Monday, June 25, 2007

A theme song in a popular kids show when I was growing up showed a hand puting out a burning candle with bare fingers; that line said "You too can change the end of the play". Ever since then, using my fingers to put out candle flames was something I craved and feared. When years later I found myself living in a house without electricity not far from the Thames, I cherished the opportunity to practice this art. I discovered that like in many things, if you falter, it will hurt. If you believe in yourself, do it quick and with determination, you won't get burnt. (Although licking your fingers before also helps). As my life was changing course and I was embracing a more precarious but also more rewarding form of existence , being able to put out the flames before going to sleep made me feel that I was not only handling the situation but also making it into an empowering exprience.

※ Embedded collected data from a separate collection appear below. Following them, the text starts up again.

First-principles data

crystal & symmetry & system & functional & remark & theoretical VBM–CBM gap [eV] \\
\hline
monoclinic Sr2AlGeAs(100) & P21/m, No. 11 & thickness t = 14.6 Å & DFT-PBEsol & doubtful: the gap is so narrow that the bands may be crossed or inverted & 0.02 \\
| Compound | Case | Theory | Remark | Lower limit of the common logarithm of the W(110)-to-SiO₂ uptake-rate ratio at 150 °C | Lower limit of the common logarithm of the W(110)-to-SiO₂ uptake-rate ratio at 250 °C | Lower limit of the common logarithm of the W(110)-to-SiO₂ uptake-rate ratio at 350 °C | Upper limit of the common logarithm of the uptake rate on W(110) divided by that on SiO₂, 150 °C | Upper limit of the common logarithm of the uptake rate on W(110) divided by that on SiO₂, 250 °C | Upper limit of the common logarithm of the uptake rate on W(110) divided by that on SiO₂, 350 °C |
|---|---|---|---|---|---|---|---|---|---|
| bare W(110) versus amorphous SiO2 with 4.1 OH per nm² | initial uptake of HfCl4 after the inhibitor 3-hexyne (100 Pa; a full layer wherever it stays), precursor at 10 Pa | transition-state theory on optB88-vdW//r²SCAN+rVV10 (no better than guessing on published processes) | r2SCAN+rVV10 missed its lab check on sticking probabilities; first steps on ideal surfaces, not a film's selectivity; one patch of a glass that a learned potential made; the limits are for a further step that takes 1 s or no time; the slab has a lower form; this approach missed its lab check on selectivity; uptake on W(110) may be too low | -28.8 | -26.7 | -25.2 | -19.6 | -16.8 | -14.9 |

With DFT (PBEsol), we obtain for tetragonal Br4Cs2I2Tc (I4/mmm, tetragonal) (remark: doubtful: a missing or small moment may come from starting with too little spin, or none) a density of states N(E) averaged over approximately E_F ± 0.4 eV of 0.853 states/eV per atom.
With DFT (PBEsol), we obtain for a (110)-oriented cubic AgPdSc2 surface (Fm-3m, cubic) (d_slab = 4.7 Å) a WF of 3.50 eV.
Calculations on the neutral point defect V_{In} in trigonal In3RhSn2Sr3 (P31m, trigonal) (27 atoms per supercell) with r2SCAN meta-GGA (remark: doubtful: the average over energy may be far from the value at the Fermi level itself, and can even change the other way) yield a density of states N(E) averaged over approximately E_F ± 0.4 eV of 0.502 states/eV per atom.
With r2SCAN meta-GGA, we obtain for a neutral Co vacancy in CaCoMnGe2 (I-4m2) (25-atom cell) an average displacement of first-nearest-neighbor atoms away from the defect site of -0.025 Å and a largest atomic shift in the host crystal of 0.143 Å.
With DFT-LDA, we obtain for orthorhombic AuHfN (Pmmn, orthorhombic) (remark: doubtful: it includes the strain energy of another functional's geometry) an E_f of -1.32 eV per atom.
With DFT (PBEsol), we obtain for the (10-10) surface of ZrCoZn (P-62m) (5.9 Å film) a surface energy σ of 2.19 J/m^2.
Calculations on a (11-20)-oriented rhombohedral IrKS2 surface (R3m, rhombohedral) (d_slab = 12.9 Å) with HISS+SOC yield a computed electronic band gap of 1.74 eV.
With MACE-MPA-0 (machine-learned potential), we obtain for the neutral point defect V_{Ge} in tetragonal GeLi2MgTe4 (I-4, tetragonal) (32-atom cell, μ_i = μ_i(pure element)) a formation energy of 2.47 eV.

During my recent power breakdown I realized that being empowered not only means being able to deal with difficult circumstances but also not to get addicted to them. I didn't mind not having hot water for the last year, and living with limited - or no - supply of electricity, but life without daylight was too much. It made my body ache and my spirit low. Squatting is not a purpose in itself; it is not a trench i have to deffend. It was useful for me when I had no money to pay rent; even more useful to develop my thinking, it threw me into unexpected corners from which many former beliefs looked far less obvious; it helped me make many friends and learn about solidarity in a city that is too often alienating and lonely. But clinging on to squatting when it was doing me harm was sentimental. These are the final months of my thesis writing, a long last push of a four years journey. It was good to realise that I cared about this project and that it is something I wanted to put first. Once I have made up my mind, and was content to - god forbid - pay rent, life produced its usual magic, dropping pieces in unexpected places... And so, a new beginning.